First up…a quick apology. Back on April 10th, I posted Verifying Proper Email Routing – MX Records. At the end of the post I mentioned I would talk about the trailing dot shown in the DNS records in my next post. Well, I basically forgot. Life just got too busy.
But before I do that, you really need to get DIG installed on your Windows PC (if you have Linux then you should already have DIG). So today, lets get DIG installed and tested…this is a great tool to have, and you will be surprised at how often you will use it.
The package we are going to install is BIND (Berkeley Internet Name Domain) from ISC (Internet Systems Consortium). ISC has been around for years, and most DNS servers on the Internet run BIND (whether Windows or Linux/UNIX based). Do the following…
- Go to https://www.isc.org/downloads/bind
- There is a lot of good info on this page concerning BIND and DNS…I would recommend reading this when you have a chance.
- Click on Download BIND button
- Expand the BIND menu
- Click on the Download button to the right of the GREEN “Current-Stable” status
- In the window that pops open, choose the correct version for your system…(click the appropriate blue box)
- Next, create a directory in your C: drive called “bind”, move the BIND ZIP file to that directory, then double-click on the ZIP file. Extract all of the files in the \bind directory.
Now, lets test. Open up a command prompt and change to the BIND directory, then type in “dig” and press enter. You should see something like this…(this example is showing DIG returning a list of the ROOT servers on the Internet)…
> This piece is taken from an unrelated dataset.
First-principles data

formula & space group & functional & N(E) within ~0.4 eV of E$_{F}$ [states/eV per atom] \\
\hline
TiMo2Al8 & Cm & TM & 0.441 \\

Running DIG at the command prompt
If it doesn’t work, there are a couple of common errors which are easily fixed…
32 bit installation error: You may get an error stating “The application has failed to start because its side-by-side configuration is incorrect”. If that’s the case, run the file “vcredist_x86.exe” which is located in the same “bind” directory. Then try running “dig” again…it should work.
64 bit installation error: If you get the error message stating that MSVCR110.DLL is missing, then do a search on the C: drive for that file, and copy it to the “bind” directory. Running “dig” should now work.
Now you can play with DIG…some examples…
Some DIG examples
DIG is very powerful, and will quickly become your go-to tool when you have any DNS issues. I will talk more about using DIG in a future post.